■ ACTION ITEM ■
Use the text on U.S. trade talks and China's WTO compliance to answer these questions.
(a) From which talks did India withdraw in 2019?
(b) By what date are comments due according to the Federal Register notice?
(c) What is the deadline for submitting responses to written questions?

U.S. secures 12 countries to engage on trade pillar; India opts out

  • All 14 Indo-Pacific Economic Framework (IPEF) for Prosperity countries will engage in three of the four pillars, U.S. officials announced.  Notably, but not unexpected, India declined to engage in the IPEF trade talks, side-stepping potentially tough negotiations on lowering certain trade barriers (tariffs are not a component of IPEF talks), while subscribing to the other three pillars in the areas, including supply chains and clean energy.
    • India stands alone as the only member of the 14-nation Indo-Pacific Economic Framework that did not commit to enhance free and fair trade in the region, according to various reports. Several observers expected India to disengage on the trade pillar, though still disappointing for many U.S. stakeholder groups. 
    • In 2019, India made a similar move in withdrawing from talks under the Regional Comprehensive Economic Partnership (RCEP) pushed by China and representing the world’s largest regional free-trade agreement that includes nearly a third of the global population and gross domestic product. USTR Katherine Tai noted the intentional flexibility of IPEF with countries permitted to select pillars for engagement and emphasized that bilateral trade talks will continue between the US and India.

U.S. – China

USTR invites comments on China’s WTO compliance

  • No significant updates since The Office of the U.S. Trade Representative posted a request for public comments on China’s compliance with its WTO obligations in conjunction with its annual report to Congress. According to the Federal Register notice, comments are due by September 28th. In the notice, the agency noted that the Trade Policy Staff Committee (TPSC) “will foster public participation via written questions and written responses relating to the written comments received by the TPSC rather than an in-person hearing.” The TPSC will pose questions on the comments by October 12th; the deadline for submitting responses to written questions is October 26th.
    • In last year’s report, USTR found that China failed to meet many of its WTO obligations, and new tools are needed to address the issue. “China has not moved to embrace the market-oriented principles on which the WTO and its rules are based, despite the representations that it made when it joined 20 years ago,” said Ambassador Katherine Tai. “China has instead retained and expanded its state-led, non-market approach to the economy and trade. It is clear that in pursuing that approach, China’s policies and practices challenge the premise of the WTO’s rules and cause serious harm to workers and businesses worldwide, particularly in industries targeted by China’s industrial plans.”

■ DATASET RECORDS ■
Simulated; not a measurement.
{"material": "R-3 La₄Ti₃O₁₂(0001) on P4₂/mnm SnO₂(101)", "family": "junctions of semiconductors and insulators", "design": {"substrate": "SnO2", "film": "La4Ti3O12", "fit": 1}, "method": "One abrupt interface between two stoichiometric slabs in vacuum, at 0 K, with the film strained to the substrate. Indices are on the axes of each space group's standard setting. Each crystal was relaxed beforehand in r²SCAN+rVV10 in VASP. The learned potential PET-MAD ranked its faces and endings, and with D3 chose the arrangement, and but for magnetic metals and some other magnets set the film's thinning and inner displacements and each slab's far face, which DFT holds as they are. r²SCAN+rVV10 in our DFT code (PAW, 480 eV, dipole correction) relaxed up to 6 Å on each side of the interface, and the same atoms of each slab alone, for up to three pairs of endings. The values are those of the pair with the highest work of separation less the cost of its two cuts, which is the potential's less what the bare slabs gain in DFT. Band edges are those of the unstrained bulk crystals in HSE06, plus any spin–orbit shift from r²SCAN in VASP, lined up by the atoms' potentials in each slab's middle, and followed to the interface along any field there.", "check_against_measurements": {"summary": "The valence offsets were compared with published measurements on 103 pairs, whatever face was measured, and the conduction offsets on 40, many of them derived from measured gaps. They were 0.91 and 0.93 eV off (root mean square). Half of the valence offsets were within 0.38 eV, but 19 missed by over 1 eV, and the worst by 3.9 eV. Sorted afterwards, those with a face that is said to be made neutral by a partly filled plane, or with a warning of a field, did no better than predicting no change, and those with a gap of over 6 eV were about 1.2 eV off. The work and the dipole are unchecked. About a fifth of the library was added after this comparison: most of its magnets, ordered alloys and semimetals, every crystal of over 24 atoms, and those with Pr, Nd or a noble gas.", "properties": {"valence offset": {"bar": "missed, with a mean error in a change of 0.92 eV, against a bar of 0.35 and 1.76 for predicting no change", "least_change_taken_as_resolved": "0.95 eV"}, "conduction offset": {"bar": "missed, with a mean error in a change of 0.70 eV, against a bar of 0.35 and 1.42 for predicting no change", "least_change_taken_as_resolved": "0.95 eV"}}}, "known_limit": "Our DFT code often warns that a k-mesh, which is shifted off Γ, lacks the crystal's symmetry. For 107 bulk crystals with that warning, the HSE06 gaps were within 0.1 eV of VASP's. Its effect on the slabs is untested.", "warnings": ["Nothing tests how far the two crystals would react in time, or whether this interface could be grown. Other faces, endings or oxygen contents can give very different values."], "caution": "Some of these results are doubtful; see the notes after them.", "substrate": {"formula": "SnO2", "space_group": "P4_2/mnm", "lattice_lengths_A": [4.752, 4.752, 3.205], "face": "(101)", "cells_in_the_ending": 1, "outer_planes_before_relaxing": "O₂, Sn₂ at 0.8 Å, O₂ at 1.6 Å, O₂ at 2.7 Å", "on_the_relaxed_bare_face": "each element's outermost atom lies at a depth of 0.0 Å for O and 0.9 Å for Sn", "hse06_gap_eV": 2.85, "r2scan_rvv10_gap_without_spin_orbit_coupling_eV": 1.75, "spin_orbit_coupling_included": true, "bare_ionisation_energy_eV": 8.7, "bare_electron_affinity_eV": 5.85}, "film": {"formula": "La4Ti3O12", "space_group": "R-3", "lattice_lengths_A": [5.55, 5.55, 26.082], "face": "(0001)", "cells_in_the_ending": 1, "outer_planes_before_relaxing": "La, O₃ at 0.3 Å, Ti at 1.1 Å, LaO₃ at 2.4 Å", "on_the_relaxed_bare_face": "each element's outermost atom lies at a depth of 0.0 Å for O, 0.0 Å for La and 0.8 Å for Ti", "note": "The lattice lengths are the unstrained crystal's, and the bare levels the strained film's.", "hse06_gap_eV": 4.5, "r2scan_rvv10_gap_without_spin_orbit_coupling_eV": 3.38, "spin_orbit_coupling_included": true, "bare_ionisation_energy_eV": 6.25, "bare_electron_affinity_eV": 1.76}, "fit": "2 cells of La₄Ti₃O₁₂(0001) on 2 of SnO₂(101), with [1-210] along [10-1], in 54.5 Å² and 198 atoms; the film is strained by +3.3% and −1.1% in the plane and −0.5% along its normal", "values": {"valence_offset_eV": 0.9, "conduction_offset_eV": 2.54, "work_of_separation_J_per_m2": 1.25, "shortest_distance_across_A": 2.05, "interface_dipole_eV": -1.55, "alignment": "staggered (type II), with the lower conduction edge in SnO₂ and the higher valence edge in La₄Ti₃O₁₂"}, "standard_errors": {}, "definitions": {"valence_offset_eV": "The film's valence edge less the substrate's.", "conduction_offset_eV": "The film's conduction edge less the substrate's.", "work_of_separation_J_per_m2": "The energy to part the interface into two relaxed slabs, with the film still strained.", "shortest_distance_across_A": "The shortest distance between an atom of the substrate and one of the film.", "interface_dipole_eV": "How far joining raises the film's levels against the substrate's, from where a common vacuum level puts them."}, "search": ["the learned potential PET-MAD, with D3's dispersion, relaxed 32 placings, and has a work of separation of 1.40 J/m² for this one", "SnO₂ ends, before relaxing and in one cell of its face, in O₂, Sn₂ at 0.8 Å, O₂ at 1.6 Å, O₂ at 2.7 Å", "La₄Ti₃O₁₂ ends, before relaxing and in one cell of its face, in La, O₃ at 0.3 Å, Ti at 1.1 Å, LaO₃ at 2.4 Å"], "other_endings": [], "bonding": "shortest distance across 2.05 Å (O–Sn, the film's atom first); contacts within 1.17 times their covalent radii and 0.7 Å of both atoms' shortest: O–Sn 1.8 per nm² at 2.05 Å, La–O 7.3 per nm² at 2.46–2.63 Å", "structure": {"cell_A": [[0.0, 5.732, 0.0], [-9.504, 0.0, 0.0], [0.0, 0.0, 57.6]], "symbols": "O O Sn Sn O O O O Sn Sn O O O O Sn Sn O O O O Sn Sn O O O O Sn Sn O O O O Sn Sn O O O O Sn Sn O O O O Sn Sn O O O O Sn Sn O O O O Sn Sn O O O O Sn Sn O O O O Sn Sn O O O O Sn Sn O O O O Sn Sn O O La O O O Ti La O O O Ti O O O La Ti O O O La La O O O Ti La O O O Ti O O O La Ti O O O La La O O O Ti La O O O Ti O O O La Ti O O O La La O O O Ti La O O O Ti O O O La Ti O O O La La O O O Ti La O O O Ti O O O La Ti O O O La La O O O Ti La O O O Ti O O O La Ti O O O La", "substrate_atoms": 84, "positions_from_the_learned_potential_A": [[-3.26, 3.85, 7.02], [-3.88, 0.99, 7.02], [-4.57, 5.09, 7.89], [-2.56, 2.23, 7.89], [-1.47, 0.51, 8.59], [-0.91, 3.38, 8.59], [-3.3, 2.03, 9.77], [-3.83, 4.89, 9.78], [-4.78, 3.22, 10.5], [-2.34, 0.36, 10.5], [-1.45, 4.43, 11.32], [-0.93, 1.57, 11.32], [-3.3, 0.23, 12.35], [-3.83, 3.1, 12.35], [-4.75, 1.44, 13.16], [-2.38, 4.3, 13.16], [-1.45, 2.64, 13.97], [-0.92, 5.51, 13.97], [-3.3, 4.17, 15.0], [-3.83, 1.31, 15.0], [-4.75, 5.38, 15.82], [-2.38, 2.51, 15.82], [-1.45, 0.85, 16.63], [-0.92, 3.71, 16.63], [-3.3, 2.38, 17.66], [-3.83, 5.25, 17.66], [-4.75, 3.58, 18.47], [-2.38, 0.72, 18.47], [-1.45, 4.79, 19.29], [-0.92, 1.92, 19.29], [-3.26, 0.57, 20.35], [-3.82, 3.46, 20.32], [-4.7, 1.79, 21.08], [-2.35, 4.62, 21.12], [-1.48, 2.97, 21.98], [-0.89, 0.09, 21.9], [-3.26, 4.55, 23.03], [-3.85, 1.66, 23.0], [-4.84, 5.67, 23.62], [-2.39, 2.84, 23.88], [-1.3, 1.25, 24.59], [-0.82, 3.98, 24.62], [-8.01, 3.85, 7.02], [-8.63, 0.99, 7.02], [-9.32, 5.09, 7.89], [-7.31, 2.23, 7.89], [-6.22, 0.51, 8.59], [-5.66, 3.38, 8.59], [-8.05, 2.03, 9.77], [-8.58, 4.89, 9.78], [-0.03, 3.22, 10.5], [-7.1, 0.36, 10.5], [-6.2, 4.43, 11.32], [-5.68, 1.57, 11.32], [-8.05, 0.23, 12.35], [-8.58, 3.1, 12.35], [0.0, 1.44, 13.16], [-7.13, 4.3, 13.16], [-6.2, 2.64, 13.97], [-5.68, 5.51, 13.97], [-8.05, 4.17, 15.0], [-8.58, 1.31, 15.0], [0.0, 5.38, 15.82], [-7.13, 2.51, 15.82], [-6.2, 0.85, 16.63], [-5.68, 3.71, 16.63], [-8.05, 2.38, 17.66], [-8.58, 5.25, 17.66], [0.0, 3.58, 18.47], [-7.13, 0.72, 18.47], [-6.2, 4.79, 19.29], [-5.68, 1.92, 19.29], [-8.06, 0.59, 20.33], [-8.61, 3.46, 20.35], [-0.01, 1.79, 21.15], [-7.17, 4.66, 21.11], [-6.15, 3.02, 21.88], [-5.7, 0.16, 21.83], [-8.01, 4.47, 23.06], [-8.51, 1.59, 23.04], [-0.11, 5.61, 23.74], [-6.94, 2.74, 23.71], [-6.14, 1.14, 24.62], [-5.71, 4.13, 24.57], [-7.53, 2.63, 50.56], [-0.77, 4.31, 50.52], [-9.48, 1.35, 50.58], [-7.5, 4.98, 50.52], [-9.09, 5.49, 49.77], [-5.91, 5.46, 48.66], [-7.93, 1.05, 48.47], [-8.57, 3.79, 48.44], [-5.9, 3.0, 48.41], [-7.48, 2.6, 47.3], [-7.01, 4.17, 46.24], [-6.41, 1.35, 46.27], [-9.07, 2.22, 46.28], [-9.06, 5.47, 46.17], [-5.89, 5.45, 44.98], [-0.02, 3.84, 44.18], [-0.64, 0.97, 44.17], [-7.52, 0.13, 44.19], [-7.49, 2.57, 43.88], [-9.05, 5.48, 42.19], [-7.02, 4.21, 41.89], [-6.39, 1.35, 41.89], [-9.02, 2.19, 41.87], [-1.14, 2.6, 41.08], [-7.47, 2.58, 39.9], [-0.06, 3.87, 39.79], [-0.62, 0.98, 39.78], [-7.46, 0.08, 39.77], [-9.06, 5.46, 38.71], [-8.56, 1.31, 37.62], [-7.99, 4.2, 37.64], [-1.15, 5.11, 37.64], [-1.14, 2.61, 37.52], [-7.48, 2.58, 36.34], [-6.35, 3.84, 35.53], [-6.98, 0.97, 35.52], [-9.11, 3.0, 35.54], [-9.07, 5.44, 35.23], [-5.88, 5.48, 33.54], [-8.61, 1.34, 33.24], [-7.98, 4.22, 33.24], [-1.1, 5.05, 33.23], [-7.48, 2.6, 32.43], [-9.02, 5.47, 31.24], [-6.47, 3.85, 31.12], [-7.04, 1.09, 31.1], [-9.26, 2.95, 31.33], [-1.09, 2.64, 30.05], [-0.51, 4.24, 29.17], [-9.47, 1.43, 29.11], [-7.41, 5.19, 29.0], [-7.28, 2.58, 28.85], [-9.07, 5.42, 27.79], [-8.15, 0.99, 26.85], [-8.4, 3.93, 26.92], [-5.78, 2.89, 27.04], [-0.76, 2.43, 26.63], [-2.78, 5.5, 50.56], [-5.52, 1.44, 50.52], [-4.73, 4.22, 50.58], [-2.75, 2.11, 50.52], [-4.34, 2.62, 49.77], [-1.16, 2.59, 48.66], [-3.18, 3.91, 48.47], [-3.82, 0.93, 48.44], [-1.15, 0.13, 48.41], [-2.73, 5.46, 47.3], [-2.26, 1.3, 46.24], [-1.65, 4.21, 46.27], [-4.32, 5.09, 46.28], [-4.31, 2.61, 46.17], [-1.14, 2.58, 44.98], [-4.77, 0.98, 44.18], [-5.39, 3.83, 44.17], [-2.77, 3.0, 44.19], [-2.74, 5.44, 43.88], [-4.3, 2.61, 42.19], [-2.27, 1.34, 41.89], [-1.64, 4.22, 41.89], [-4.26, 5.05, 41.87], [-5.9, 5.47, 41.08], [-2.72, 5.44, 39.9], [-4.81, 1.01, 39.79], [-5.38, 3.84, 39.78], [-2.71, 2.95, 39.77], [-4.31, 2.59, 38.71], [-3.81, 4.18, 37.62], [-3.24, 1.34, 37.64], [-5.9, 2.24, 37.64], [-5.9, 5.47, 37.52], [-2.72, 5.45, 36.34], [-1.6, 0.98, 35.53], [-2.22, 3.83, 35.52], [-4.35, 0.13, 35.54], [-4.32, 2.57, 35.23], [-1.13, 2.61, 33.54], [-3.85, 4.21, 33.24], [-3.23, 1.35, 33.24], [-5.85, 2.19, 33.23], [-2.73, 5.47, 32.43], [-4.35, 2.57, 31.24], [-1.8, 0.97, 31.0], [-2.34, 3.85, 31.05], [-4.45, 0.09, 31.34], [-5.81, 5.48, 30.05], [-5.19, 1.33, 29.11], [-4.77, 4.33, 29.03], [-2.56, 2.36, 28.54], [-2.71, 5.49, 28.89], [-4.11, 2.26, 27.28], [-3.11, 2.96, 25.83], [-4.05, 0.53, 26.83], [-1.2, 0.02, 27.14], [-6.16, 5.28, 26.67]], "relaxed_positions_A": [[-3.26, 3.85, 7.02], [-3.88, 0.99, 7.02], [-4.57, 5.09, 7.89], [-2.56, 2.23, 7.89], [-1.47, 0.51, 8.59], [-0.91, 3.38, 8.59], [-3.3, 2.03, 9.77], [-3.83, 4.89, 9.78], [-4.78, 3.22, 10.5], [-2.34, 0.36, 10.5], [-1.45, 4.43, 11.32], [-0.93, 1.57, 11.32], [-3.3, 0.23, 12.35], [-3.83, 3.1, 12.35], [-4.75, 1.44, 13.16], [-2.38, 4.3, 13.16], [-1.45, 2.64, 13.97], [-0.92, 5.51, 13.97], [-3.3, 4.17, 15.0], [-3.83, 1.31, 15.0], [-4.75, 5.38, 15.82], [-2.38, 2.51, 15.82], [-1.45, 0.85, 16.63], [-0.92, 3.71, 16.63], [-3.3, 2.38, 17.66], [-3.83, 5.25, 17.66], [-4.75, 3.58, 18.47], [-2.38, 0.72, 18.47], [-1.45, 4.79, 19.29], [-0.92, 1.92, 19.29], [-3.28, 0.58, 20.32], [-3.82, 3.46, 20.31], [-4.71, 1.8, 21.1], [-2.36, 4.64, 21.13], [-1.5, 2.97, 21.95], [-0.88, 0.09, 21.89], [-3.27, 4.57, 23.01], [-3.85, 1.68, 22.99], [-4.81, 5.7, 23.65], [-2.39, 2.86, 23.88], [-1.33, 1.25, 24.55], [-0.82, 3.98, 24.57], [-8.01, 3.85, 7.02], [-8.63, 0.99, 7.02], [-9.32, 5.09, 7.89], [-7.31, 2.23, 7.89], [-6.22, 0.51, 8.59], [-5.66, 3.38, 8.59], [-8.05, 2.03, 9.77], [-8.58, 4.89, 9.78], [-0.03, 3.22, 10.5], [-7.1, 0.36, 10.5], [-6.2, 4.43, 11.32], [-5.68, 1.57, 11.32], [-8.05, 0.23, 12.35], [-8.58, 3.1, 12.35], [0.0, 1.44, 13.16], [-7.13, 4.3, 13.16], [-6.2, 2.64, 13.97], [-5.68, 5.51, 13.97], [-8.05, 4.17, 15.0], [-8.58, 1.31, 15.0], [0.0, 5.38, 15.82], [-7.13, 2.51, 15.82], [-6.2, 0.85, 16.63], [-5.68, 3.71, 16.63], [-8.05, 2.38, 17.66], [-8.58, 5.25, 17.66], [0.0, 3.58, 18.47], [-7.13, 0.72, 18.47], [-6.2, 4.79, 19.29], [-5.68, 1.92, 19.29], [-8.07, 0.6, 20.32], [-8.6, 3.46, 20.34], [-0.01, 1.81, 21.17], [-7.16, 4.67, 21.13], [-6.17, 3.01, 21.88], [-5.67, 0.14, 21.84], [-8.01, 4.49, 23.04], [-8.52, 1.61, 23.02], [-0.11, 5.63, 23.76], [-6.96, 2.76, 23.74], [-6.17, 1.14, 24.57], [-5.7, 4.14, 24.54], [-7.54, 2.62, 50.5], [-0.78, 4.29, 50.46], [-9.49, 1.34, 50.52], [-7.51, 4.96, 50.46], [-9.1, 5.48, 49.71], [-5.92, 5.44, 48.6], [-7.94, 1.04, 48.41], [-8.58, 3.78, 48.38], [-5.91, 2.99, 48.35], [-7.49, 2.59, 47.24], [-7.02, 4.15, 46.18], [-6.42, 1.33, 46.21], [-9.08, 2.21, 46.22], [-9.07, 5.46, 46.11], [-5.9, 5.44, 44.92], [-0.03, 3.83, 44.12], [-0.65, 0.96, 44.11], [-7.53, 0.12, 44.13], [-7.5, 2.56, 43.82], [-9.06, 5.47, 42.13], [-7.03, 4.2, 41.83], [-6.4, 1.34, 41.83], [-9.03, 2.17, 41.82], [-1.15, 2.59, 41.02], [-7.48, 2.56, 39.84], [-0.07, 3.86, 39.73], [-0.63, 0.96, 39.72], [-7.47, 0.07, 39.71], [-9.07, 5.45, 38.65], [-8.57, 1.3, 37.56], [-8.0, 4.19, 37.58], [-1.16, 5.09, 37.58], [-1.15, 2.6, 37.46], [-7.49, 2.57, 36.28], [-6.36, 3.83, 35.47], [-6.99, 0.96, 35.46], [-9.12, 2.99, 35.48], [-9.08, 5.43, 35.17], [-5.89, 5.47, 33.48], [-8.62, 1.33, 33.18], [-7.99, 4.21, 33.19], [-1.11, 5.04, 33.17], [-7.49, 2.59, 32.37], [-9.03, 5.45, 31.19], [-6.48, 3.85, 31.04], [-7.02, 1.08, 31.02], [-9.22, 2.93, 31.21], [-1.1, 2.61, 30.01], [-0.54, 4.2, 29.06], [-9.49, 1.41, 28.99], [-7.44, 5.19, 28.92], [-7.3, 2.58, 28.81], [-9.11, 5.41, 27.7], [-8.21, 0.95, 26.69], [-8.42, 3.91, 26.84], [-5.82, 2.85, 26.94], [-0.79, 2.43, 26.65], [-2.79, 5.49, 50.5], [-5.53, 1.43, 50.46], [-4.74, 4.2, 50.52], [-2.76, 2.1, 50.46], [-4.35, 2.61, 49.71], [-1.17, 2.58, 48.6], [-3.19, 3.9, 48.41], [-3.83, 0.92, 48.38], [-1.16, 0.12, 48.35], [-2.74, 5.45, 47.24], [-2.27, 1.29, 46.18], [-1.66, 4.2, 46.21], [-4.33, 5.07, 46.22], [-4.32, 2.6, 46.11], [-1.15, 2.57, 44.92], [-4.78, 0.97, 44.12], [-5.4, 3.82, 44.11], [-2.78, 2.99, 44.13], [-2.75, 5.43, 43.82], [-4.31, 2.6, 42.13], [-2.28, 1.33, 41.83], [-1.65, 4.21, 41.83], [-4.27, 5.04, 41.82], [-5.91, 5.46, 41.02], [-2.73, 5.43, 39.84], [-4.82, 0.99, 39.73], [-5.39, 3.83, 39.72], [-2.72, 2.94, 39.71], [-4.32, 2.58, 38.65], [-3.82, 4.17, 37.56], [-3.25, 1.33, 37.58], [-5.91, 2.23, 37.58], [-5.91, 5.46, 37.46], [-2.73, 5.44, 36.28], [-1.61, 0.97, 35.47], [-2.23, 3.82, 35.46], [-4.36, 0.12, 35.48], [-4.33, 2.56, 35.17], [-1.14, 2.6, 33.48], [-3.86, 4.2, 33.18], [-3.24, 1.34, 33.19], [-5.86, 2.17, 33.17], [-2.74, 5.46, 32.37], [-4.35, 2.55, 31.19], [-1.79, 0.97, 30.94], [-2.33, 3.82, 30.99], [-4.41, 0.06, 31.21], [-5.83, 5.46, 29.98], [-5.22, 1.29, 28.99], [-4.81, 4.31, 28.92], [-2.61, 2.33, 28.5], [-2.73, 5.46, 28.85], [-4.15, 2.24, 27.22], [-3.13, 2.98, 25.79], [-4.07, 0.53, 26.67], [-1.25, -0.01, 27.06], [-6.18, 5.27, 26.67]], "largest_force_eV_per_A": 0.069}, "notes_on_the_results": {"warnings": ["The joined cell has rearranged, moving an atom of O in La₄Ti₃O₁₂ by 1.3 Å, and another search could end elsewhere."]}, "run_times": ["structure search with the learned potential PET-MAD and D3 (198 atoms): 696 s on 16 vCPUs (AMD EPYC).", "r²SCAN+rVV10 potentials and edges of a bulk crystal in our DFT code, 2 runs (6 to 19 atoms): 6 to 8 s each on 16 vCPUs (AMD EPYC, Intel Xeon).", "HSE06 band edges of a bulk crystal in our DFT code (6 atoms): 5 s on 16 vCPUs (AMD EPYC).", "HSE06 band edges of a bulk crystal in our DFT code (19 atoms): 15 s on 60 vCPUs (AMD EPYC).", "r²SCAN+rVV10 relaxation of a slab in our DFT code, 3 runs (84 to 198 atoms): 94 to 1,006 s each on 16 vCPUs (AMD EPYC, Intel Xeon).", "r²SCAN+rVV10 single point of a slab in our DFT code, 3 runs (84 to 198 atoms): 37 to 406 s each on 16 vCPUs (AMD EPYC)."]}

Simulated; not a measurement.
{"series": "Adsorption of substituted benzenes on W(110), with half a layer of O in threefold hollows (2×1)", "what_changes": "the substituent", "about": "These values are gathered from the members' own records, and the series may have further members that aren't given here. A pair of members is compared in the methods that have both. The methods disagree on it if two put it in opposite orders, each by more than any stated margin, and it's otherwise too close to tell if one is within that margin. Signs are counted likewise. A percentage is null where the mean size is within the margin. Agreement between methods doesn't show that they're right.", "quantities": [{"quantity": "adsorption energy, in eV", "methods_and_checks": ["Plane-wave PAW DFT, with one adsorbate in a periodic slab's cell. A learned potential proposed the poses, r²SCAN+rVV10 relaxed the best, and the other functionals took its lowest structure, which they relaxed again on metals and left as it was elsewhere, so another form may be lower in them. Each value is for the lowest structure found in which the adsorbate stays whole, counted from the clean slab and the free adsorbate, and is negative for binding. A member that reacted in every start has no such value, and is missing. Reactions weren't searched for and no barrier was calculated, so a member with no remark on a lower product may be only metastable too. Members can also differ in their cell, as each one's coverage shows, and unlike surfaces in their slab's thickness and in how fully they're ended."], "members": [{"member": "C6H6", "note": "0.9 per nm²; no bond to the surface; its class is unchecked against measurements", "r²SCAN+rVV10": -0.71, "rev-vdW-DF2": -0.57, "vdW-DF2": -0.53}, {"member": "aniline", "note": "0.9 per nm²; N bonded to the surface's W at 2.36 Å; its class is unchecked against measurements", "r²SCAN+rVV10": -1.35, "rev-vdW-DF2": -1.19, "vdW-DF2": -0.98}, {"member": "PhSH", "note": "0.9 per nm²; S bonded to the surface's W at 2.62 Å; its class is unchecked against measurements", "r²SCAN+rVV10": -1.33, "rev-vdW-DF2": -1.18, "vdW-DF2": -0.86}, {"member": "benzaldehyde", "note": "0.9 per nm²; O bonded to the surface's W at 2.07 Å; its class is unchecked against measurements", "r²SCAN+rVV10": -1.9, "rev-vdW-DF2": -1.63, "vdW-DF2": -0.96}], "agreement": {"margin": 0.05, "all methods": {"on_each_member's_sign": {"agree": 4, "disagree": 0}, "on_each_pair's_order": {"agree": 4, "disagree": 0, "too_close_to_tell": 2}}, "rev-vdW-DF2 against r²SCAN+rVV10": {"on_each_member's_sign": {"agree": 4, "disagree": 0}, "on_each_pair's_order": {"agree": 5, "disagree": 0, "too_close_to_tell": 1}, "mean_difference": 0.18, "mean_absolute_difference_as_percent_of_the_mean_size": 13.6, "mean_absolute_difference_in_changes_between_members_as_percent_of_their_mean_size": 11.1}, "vdW-DF2 against r²SCAN+rVV10": {"on_each_member's_sign": {"agree": 4, "disagree": 0}, "on_each_pair's_order": {"agree": 4, "disagree": 0, "too_close_to_tell": 2}, "mean_difference": 0.49, "mean_absolute_difference_as_percent_of_the_mean_size": 37.1, "mean_absolute_difference_in_changes_between_members_as_percent_of_their_mean_size": 66.3}}}]}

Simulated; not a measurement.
{"film": "amorphous Ga–Zn oxide (Ga:Zn = 5:1)", "defect": "a proton", "series": "Protons in whole cells of amorphous In–Ga–Zn oxides, from film to film", "method": "Plane-wave PAW DFT in our DFT code, at the one k-point (¼, ¼, ¼) and at the film's own fixed lattice. r²SCAN found the structures, with the middle of a smooth cutoff at 330 eV in the searches and then at 540 eV. HSE06, DD-PBE0 and HISS are single points at those structures, at 510 eV. DD-PBE0 has 1/ε∞ = 0.309 of exact exchange, by the film's calculated ε∞, and HISS is a double range-separated hybrid. An even number of electrons was relaxed without spin, and then tested for a lower magnetic state in r²SCAN, but not in the hybrids. \"HSE06, relaxed\" has each structure converged again in HSE06. The search alone was at the k-point (½, ½, ½). A site is named by the metals about its O in the perfect film. The proton was relaxed from three starts on every O, and from more on the lower ones, with no anneal of the film. The hydride was relaxed in holes throughout the cell, and again about the lowest. A minimum or a hop wasn't kept if its atoms that move over 0.5 Å are 20 or more, and form a chain across the cell, and so join their own images. A glass can relax for good when it's disturbed. So at low or limiting minima the defect was undone and the film relaxed, and any gain of over 0.05 eV was added back there, and at each minimum that is nearer to that film than to the first. That test can miss a gain, so a low site may still owe some of its depth to one. It can also find a gain that a form hadn't taken, which puts that form too high. At −1, H was also searched throughout the cell as a hydroxyl beside two electrons that metals trap, mostly by drawing two metals together as the O between them made way. That search was at (¼, ¼, ¼), and passed over any form whose undoing left the glass itself lower. Each such form has its own correction for images. It had no hops, so how fast it arises is unknown. The table's energies are r²SCAN single points at 540 eV on the search's structures. An O's lowest minimum may also be one that the search for hops came upon, and the low sites were searched hardest. The cell's lowest were relaxed again at 540 eV. A formation energy has the Fermi level at the same method's conduction edge, with the atoms at rest, counts O from ½O₂ and H from ½H₂, and has Kumagai and Oba's correction for a charge's images, as the mean over the cell's converged structures at that charge. The level is the Fermi level at which the lowest forms that were found at the two charges tie, wherever they lie in the cell. It's counted from that edge, so one in the gap is negative. Lengths, charges and harmonic wavenumbers are r²SCAN's. In, Ga and Zn count as bonded to O within 2.65, 2.35 and 2.5 Å, and to H within 2.45, 2.2 and 2.25. A bond to O is broken or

■ SOLVED EXERCISE ■
(a) India withdrew from talks under the Regional Comprehensive Economic Partnership (RCEP).
(b) Comments are due by September 28th.
(c) The deadline for submitting responses to written questions is October 26th.